▶ _Work to be completed_
Check the text below on Stockton Unified's Student Information System against these statements: (a) the announcement gives November 21 as the due date; (b) the district wants a system for the next three to five years; (c) the district maintains its student information using a Pearson School Systems product. For each one, answer yes if it agrees with the text or no if it does not, and quote the deciding words exactly.

##### Supplied passage

Student Information Systems remain a wide-open, if highly fragmented market.

From the October 22 issue of K-12Leads and Youth Services Markets Report.

Announcement: Student Information System Due November 21 (Oct 17), Stockton Unified School District, California

Their Description: Stockton Unified School District is asking for proposals to provide an integrated enterprise Student Information System.... as conceptualized in Figure 1. SUSD’s primary goal... is... a system... for the next seven to ten years (and).... a vendor partner who will grow with the district’s needs.... The proposed... System must include....

• Student enrollment, student entry and withdrawal, daily and period-by-period attendance accounting including Average Daily Attendance (ADA), student grading and grade reporting, student discipline, student testing and assessment, student scheduling, special education, student health, and district, state (CDE), and federal compliance regulations and report generation.

• [Interface] with.... a library management system, student transportation system, district calling system, testing/assessment system, and the SUSD human resources system as well as the California Department of Education CSIS.... (SUSD) currently maintains its student information using... SASI xp by Pearson School Systems.... Additional... information... is maintained by multiple data systems.... managed in both electronic and paper formats with records located in centralized databases as well as... departments. The K-8 schools use SASI xp... and Data Director.... Special Education students are managed by... GoalView by Learning Tools International.... [H]gh schools use SASI xp...

##########
##### Supplied material

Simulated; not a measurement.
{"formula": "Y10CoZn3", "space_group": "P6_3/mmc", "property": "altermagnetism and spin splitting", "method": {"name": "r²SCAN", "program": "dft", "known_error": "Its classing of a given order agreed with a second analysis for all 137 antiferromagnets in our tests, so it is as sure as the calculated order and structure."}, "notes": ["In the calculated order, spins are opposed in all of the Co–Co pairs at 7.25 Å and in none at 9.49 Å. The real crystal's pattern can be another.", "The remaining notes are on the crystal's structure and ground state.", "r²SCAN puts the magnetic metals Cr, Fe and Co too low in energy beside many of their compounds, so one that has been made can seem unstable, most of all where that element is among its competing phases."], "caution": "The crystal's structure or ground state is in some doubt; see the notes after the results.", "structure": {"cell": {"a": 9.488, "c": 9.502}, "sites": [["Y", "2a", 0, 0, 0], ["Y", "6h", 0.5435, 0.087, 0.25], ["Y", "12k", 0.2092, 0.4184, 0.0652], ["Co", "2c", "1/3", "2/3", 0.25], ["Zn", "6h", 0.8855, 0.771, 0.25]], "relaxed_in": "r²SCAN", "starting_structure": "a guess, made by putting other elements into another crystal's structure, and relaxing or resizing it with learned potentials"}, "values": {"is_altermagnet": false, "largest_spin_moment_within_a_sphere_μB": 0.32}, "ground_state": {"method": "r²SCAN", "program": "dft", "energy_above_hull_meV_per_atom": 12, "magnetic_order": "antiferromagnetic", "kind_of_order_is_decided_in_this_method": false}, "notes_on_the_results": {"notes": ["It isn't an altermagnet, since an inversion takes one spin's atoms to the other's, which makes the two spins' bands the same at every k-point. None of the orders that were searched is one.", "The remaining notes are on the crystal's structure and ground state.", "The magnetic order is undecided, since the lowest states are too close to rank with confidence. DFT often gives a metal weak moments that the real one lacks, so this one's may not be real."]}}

##########

▶ _The completed task_
(a) Yes: "Student Information System Due November 21"
(b) No: "for the next seven to ten years"
(c) Yes: "currently maintains its student information using... SASI xp by Pearson School Systems"